| Passage provided |
|
Contents | Previous | Next
DCSS Above 2 GB
Abstract
In z/VM 5.4, the usability of Discontiguous Saved Segments (DCSSs)
is improved. DCSSs can now
be defined in storage up to 512 GB, and so more DCSSs
can be mapped into each guest.
A
Linux enhancement
takes advantage of this to build a large
block device out of several contiguously-defined DCSSs.
Because Linux can build an ext2 execute-in-place
(XIP) file system on a
DCSS block device,
large XIP file systems are now possible.
Compared to sharing large read-only file systems
via DASD or
Minidisk Cache (MDC),
ext2 XIP in DCSS
offers reductions in storage and CPU
utilization.
In the workloads measured for this report,
we saw reductions of
up to 67% in storage consumption,
up to 11% in CPU utilization,
and elimination of nearly all virtual I/O and real I/O.
Further, compared to achieving data-in-memory via large
Linux file caches, XIP in DCSS offers savings in storage,
CPU, and I/O.
Introduction
With z/VM 5.4 the restriction of having to define
Discontiguous Saved Segments (DCSSs)
below 2 GB is removed.
The new support lets a DCSS be defined
in storage up to the 512 GB line.
Though the maximum size of a DCSS remains 2047 MB,
new Linux support lets
numerous DCSSs defined contiguously
be used together as one large block device.
We call such contiguous placement
stacking and we call such DCSSs stacked DCSSs.
The Linux support for this is available from the features branch of the
git390 repository found at
"git://git390.osdl.marist.edu/pub/scm/linux-2.6.git features".
Customers should check with specific distributions' vendors
for information about availability in future distributions.
This article evaluates the performance benefits when
Linux virtual machines
share read-only data in stacked DCSSs.

| Work task |
According to the passage on DCSSs in z/VM 5.4, what is the maximum size of a single DCSS? Please give the figure with its unit.

| Information shown |
First-principles data

Ga$_{3}$Al$_{3}$Sb$_{3}$BiAs$_{2}$ (Cm, no. 8); GGA-PBE; GaAlSbBi–GaAlSbAs mixing energy (R3m endmembers as reference) -0.639 meV/atom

When CH<sub>3</sub>CH<sub>2</sub>CH<sub>2</sub>CH<sub>3</sub>(ads) → CH<sub>3</sub>CH<sub>2</sub>CH<sub>2</sub>CH<sub>2</sub>(ads) + H(ads) on the Mo(110) surface is calculated with r²SCAN+rVV10//rev-vdW-DF2 (remark: the same calculation in rev-vdW-DF2 missed its lab check), the activation energy from the adsorbed reactant is 0.70 eV and the E<sub>a</sub>,app (from the gas-phase reactant) is 0.10 eV.
When the elementary step AlFI<sub>2</sub>* → AlI<sub>2</sub>* + F* at the Al/Co-terminated (110) surface of CoAl is calculated with optB88-vdW//rev-vdW-DF2 (remark: the same calculation in rev-vdW-DF2 missed its lab check; an adsorbate has partly split; the barrier may be too low, as DFT didn't follow the whole path), the activation energy from the adsorbed reactant is 1.76 eV.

Q: What does PBEsol give for Zn₃LaSi (space group P4mm)?
A: The formation energy is -0.4 eV per atom.

Task: estimate the PET-MAD-S 1.6 (machine-learned potential) result for AgCsPo (space group P4/nmm) ((001) in-plane biaxial strain of +2%).
Answer: volume 39 Å³ per atom

Q: What does HSE06+D3(BJ) give for C₂HgN₂ (space group I4̄2d) (under an applied pressure of 0.5 GPa) (remark: without LO-TO splitting)?
A: The highest zone-center phonon is 2322 cm⁻¹.
In experiments on C2HgN2 (I-42d) at ambient pressure, the highest zone-centre phonon is 2194 cm⁻¹ (infrared spectroscopy).

Task: estimate the r2SCAN result for orthorhombic Ni₂BaP₄.
Answer: volume 18 Å³ per atom

Task: estimate the PBEsol result for CaSc2ZrO6 (space group R-3).
Answer: lowest optical phonon at the zone centre (negative if imaginary) 136.9 cm⁻¹, mean electronic relative permittivity 3.986, long-wavelength refractive index (mean over directions) 1.997 and birefringence (extraordinary less ordinary index) -0.321

Q: What does r2SCAN give for CaCd7O8 (space group P3m1)?
A: The elastic constant C13 is 90.99 GPa, the elastic constant C33 is 82.52 GPa, the elastic constant C44 is 21.26 GPa, the Poisson's ratio (Hill average) is 0.424, the longitudinal speed of sound in a polycrystal is 4.289 km/s and the transverse speed of sound in a polycrystal is 1.556 km/s.

Task: estimate the HSE06 result for Al₅Ga₂As₂Sb₅ (space group R3m).
Answer: calculated band gap 1.0 eV

Task: estimate the PBEsol result for GaPt₇ (space group Fm3̄m).
Answer: formation energy -0.2 eV per atom

Task: estimate the PET-OMat-S (machine-learned potential) result for Ga₄CuAu (space group P4/mmm).
Answer: formation energy -0.2 eV per atom

Q: What does r2SCAN give for VAs2 (space group C2/m)?
A: The shear modulus (Hill average) is 100.9 GPa, the Young's modulus (Hill average) is 240.2 GPa, the Poisson's ratio (Hill average) is 0.191, the longitudinal speed of sound in a polycrystal is 6.169 km/s, the transverse speed of sound in a polycrystal is 3.813 km/s and the elastic Debye temperature is 496.6 K.

Q: What does r2SCAN+rVV10 give for La4Al3GaO12 (space group P-1)?
A: The volume is 11 Å³ per atom.

Task: estimate the MS2 result for BiNa₂H (space group I4mm).
Answer: formation energy -0.1 eV per atom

SCAN gives red bronze KMo3O9 (C2/m) a ΔEf of -2.17 eV per atom.

Experiment gives SnZnCu2S4 (I-4) a formation enthalpy of -468 kJ/mol (at 298 K, by reaction calorimetry from simple sulphides). r2SCAN+D4 gives kesterite-type SnZnCu2S4 a ΔEf of -0.58 eV per atom.

HSE predicts that alpha-PbCsCl3 has a ΔEf of -1.61 eV per atom.

When PdS2 (Pbca) is measured, the formation enthalpy is -78.21 kJ/mol (298 K, experimental value quoted from the compilation of Kubaschewski et al.). B3LYP predicts that orthorhombic PdS2 (remark: it relaxed far from the starting structure) has a ΔEf of -0.39 eV per atom.

As measured, WCl4 (C2/m) has a formation enthalpy of -443 kJ/mol (298 K). BEEF-vdW gives WCl4 (No. 12) a ΔEf of -0.95 eV per atom.

MS2 predicts that SnBa2CsS4Cl (No. 14) has a ΔEf of -1.72 eV per atom.

HSE06+D3 predicts that Sr2Si5N8 (No. 31) has a ΔEf of -1.42 eV per atom.

revTPSS predicts that chalcopyrite AgInS2 (I-42d) has a ΔEf of -0.35 eV per atom.

r2SCAN+D4 predicts that spinel Ga2ZnO4 has a ΔEf of -2.06 eV per atom.

HSE06+D3 predicts that CsLu7S11 (Cmce) has a ΔEf of -2.29 eV per atom.

r2SCAN+rVV10, corrected for spin-orbit coupling predicts that Rb2In2Te6O16 (No. 2) has a ΔEf of -1.42 eV per atom.

As measured, TaMn2 (P63/mmc) has a formation enthalpy of -43.51 kJ/mol (C14 Laves, MgZn2-type, high-temperature direct synthesis calorimetry). GGA-PBE gives TaMn2 (P63/mmc) a ΔEf of -0.22 eV per atom.

Measurements on CoCl2 (R-3m) find a formation enthalpy of -313 kJ/mol, or -1.08 eV/atom (298 K, assessed thermochemical data). B3LYP gives CdCl2-type CoCl2 (remark: it relaxed far from the starting structure) a ΔEf of -1.21 eV per atom.

GGA-PBEsol gives ZnMn2As2 (No. 164) a ΔEf of 0.11 eV per atom.

r2SCANh gives FeCuSe2 (No. 111) a ΔEf of -0.45 eV per atom.

GGA-PBEsol gives FeB-type NiY a ΔEf of -0.42 eV per atom.

GGA-PBE gives K4GeP4S12 (No. 15) a ΔEf of -0.68 eV per atom.

rev-vdW-DF2 predicts that Li2MoO6Te (No. 14) has a ΔEf of -1.93 eV per atom.

r²SCAN predicts that CoPt3 (Pm-3m) has a ΔEf of -0.13 eV per atom.

vdW-DF3-opt2 predicts that tetragonal scheelite BiVO4 (I41/a) has a ΔEf of -2.14 eV per atom.

Experimentally, MnB2 (P6/mmm) has a formation enthalpy of -94.1 kJ/mol (hexagonal, 298.15 K). GGA-PBEsol predicts that AlB2-type MnB2 (P6/mmm) has a ΔEf of -0.32 eV per atom.

r2SCAN+D3 predicts that C15 TaCo2 (Fd-3m) has a ΔEf of -0.11 eV per atom.

Measurements on TiBr4 (Pa-3) find a formation enthalpy of -648.5 kJ/mol (298 K). revPBE+D3 gives TiBr4 (No. 205) a ΔEf of -1.11 eV per atom.

DFT-LDA gives CrC6O6 (Pnma) a ΔEf of -0.79 eV per atom.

First-principles data

hexagonal FeZn2Al6 intermetallic in P-62m, ε_biax = +1% in the (0001) plane, all other strains zero | DFT (r2SCAN) | electronic DOS in a window of about ±0.2 eV centered on the Fermi energy: 0.379 states/eV per atom | strain energy per atom: 2.406 meV/atom | average in-plane normal stress (+ tensile, − compressive): 2.652 GPa
WHf2SSe5 in Cm, on the lattice of VHf2SSe5 | MS-PBEl | electronic DOS in a window of about ±0.2 eV centered on the Fermi energy: 0.491 states/eV per atom
orthorhombic Pd3Zn intermetallic in Imm2 | DFT (PBEsol) | electronic DOS in a window of about ±0.2 eV centered on the Fermi energy: 0.540 states/eV per atom | Fermi-surface average of v_F: 5.153 10⁵ m/s
cubic Pt7Al intermetallic in Fm-3m, +1% uniaxial strain parallel to [111] | DFT (LDA) (remark: doubtful: the average over energy may be far from the value at the Fermi level itself, and can even change the other way) | electronic DOS in a window of about ±0.2 eV centered on the Fermi energy: 1.097 states/eV per atom
rhombohedral MoAg intermetallic in R-3m | DFT (LDA) | electronic DOS in a window of about ±0.2 eV centered on the Fermi energy: 0.727 states/eV per atom | Fermi-surface average of v_F: 6.042 10⁵ m/s
trigonal rhenium chloride ReCl6 in P-31m, biaxial ε_∥ = +2%, (0001) plane | DFT (LDA) | electronic DOS in a window of about ±0.2 eV centered on the Fermi energy: 0.828 states/eV per atom | maximum local spin moment: 0.000 μ_B | spin polarization near the Fermi level: 11.25 %
orthorhombic TaSi3C4 in Amm2, pressure: 12 GPa | DFT (LDA) | electronic DOS in a window of about ±0.2 eV centered on the Fermi energy: 0.256 states/eV per atom
Ca5Pt4 in C2/m, +0.75% biaxial strain in the (001) plane | DFT (LDA) (remark: doubtful: the k-mesh, or the interpolation on it, may be too coarse) | electronic DOS in a window of about ±0.2 eV centered on the Fermi energy: 0.277 states/eV per atom
L12 Fe3Ge, +1% uniaxial strain parallel to [001] | SCAN+rVV10 | electronic DOS in a window of about ±0.2 eV centered on the Fermi energy: 0.426 states/eV per atom | Fermi-surface average of v_F: 4.974 10⁵ m/s | spin polarization near the Fermi level: 11.87 % | maximum local spin moment: 2.633 μ_B | strain energy per atom: 0.772 meV/atom | uniaxial stress σ (positive in tension): 1.832 GPa; vs experimental value: unstrained Fe3Ge (Pm-3m): ordered moment 2.2 μB (for Fe, magnetization and Mossbauer spectroscopy)
trigonal titanium cobalt nickel silicide TiCo2NiSi5 in P3m1 | MS-PBEl | electronic DOS in a window of about ±0.2 eV centered on the Fermi energy: 0.393 states/eV per atom
Nb2GaC MAX phase in P63/mmc, +2.4% uniaxial strain parallel to [11-20] | DFT (r2SCAN) | electronic DOS in a window of about ±0.2 eV centered on the Fermi energy: 0.437 states/eV per atom | strain energy per atom: 6.248 meV/atom | uniaxial stress σ (positive in tension): 5.676 GPa
monoclinic Mn3Co2 intermetallic in C2/c | DFT (r2SCAN) | electronic DOS in a window of about ±0.2 eV centered on the Fermi energy: 1.299 states/eV per atom
cubic CeNi2In intermetallic in Fm-3m | DFT (PBEsol) (remark: doubtful) | electronic DOS in a window of about ±0.2 eV centered on the Fermi energy: 1.338 states/eV per atom
hexagonal strontium palladium lithium arsenide Sr2PdLiAs2 in P-6m2 | OFR2 | electronic DOS in a window of about ±0.2 eV centered on the Fermi energy: 0.522 states/eV per atom
TiVCr in Imma, on the lattice of TiTaCr | OFR2 | electronic DOS in a window of about ±0.2 eV centered on the Fermi energy: 1.222 states/eV per atom
hexagonal NbCoAl intermetallic in P-62m | DFT (r2SCAN) | electronic DOS in a window of about ±0.2 eV centered on the Fermi energy: 0.579 states/eV per atom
Task: estimate the r²SCAN result for PbCd3Se3Te (space group Pmm2) (-1.5% biaxial strain in the (010) plane).
Answer: lowest optical phonon frequency at Γ (imaginary shown as negative) 20.44 cm-1, relative permittivity ε_r (electronic contribution, averaged over directions) 6.822 and static refractive index n(0) averaged over directions 2.612

Q: What does r²SCAN+D3(BJ) give for trigonal zirconium tin platinum sulfide (Zr2Sn2PtS10) (space group No. 164) (at p = 1.5 GPa)?
A: The lowest optical phonon frequency at Γ (imaginary shown as negative) is 19.51 cm-1.

Q: What does PET-OMat-S (machine-learned potential) give for rhombohedral InGeTe2 (space group No. 166) (uniaxially strained by -1% along [1-100])?
A: The lowest optical phonon frequency at Γ (imaginary shown as negative) is 50.22 cm-1.

Task: estimate the HSE result for Nb2N (space group R-3m).
Answer: lowest optical phonon frequency at Γ (imaginary shown as negative) 151.7 cm-1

First-principles data

Compound; Space group; System; lab value; Theory; Remark; Volume [Å³/atom]
trigonal Mo3 Se2 Te6 Zr1; P3m1; -; -; rev-vdW-DF2; -; 25.1
Ni4In; Imma; -; -; MACE-MPA-0 (machine-learned potential); -; 12.7
monoclinic As4 Ca1; P2_1/c; -; -; vdW-DF3-opt1; -; 26.8
Nb4Ru2NiAl9; P4mm; -; -; PET-OMat-S (machine-learned potential); -; 15.5
cubic perovskite BaNbO3; Pm-3m; -0.5% biaxial strain in the (111) plane; unstrained BaNbO3 (Pm-3m): volume 13.18 Å³/atom (diffraction); DFT (r2SCAN); -; 13.7
tetragonal As1 Bi1 Cd2 Cs2; P4mm; -; -; PET-OMAD-S (machine-learned potential); -; 33.7
YAP (yttrium monoaluminate); -; (100) in-plane biaxial strain of +2%; unstrained YAlO3 (P63/mmc): volume 12.34 Å³/atom (diffraction); PET-OMat-S (machine-learned potential); -; 10.7
tetragonal Al4 Fe5 Mn1; P4/mmm; -; -; DFT (LDA); doubtful; 10.9
tetragonal Cu1 Ga2 Te4 Tl1; I-42m; -; -; DFT (r2SCAN); -; 32.8
Fe5Ni6Si; C2/m; -; -; DFT-PBEsol; -; 10.7
monoclinic Hg1 O7 V2 Zn1; C2/m; ordering with C2 symmetry, 67% of pairs unlike; -; DFT (r2SCAN); -; 13.3
orthorhombic C1 Ge2 Si11; Imm2; (100) in-plane biaxial strain of +0.8%; -; DFT-PBEsol; -; 18.9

| Written answer |
2047 MB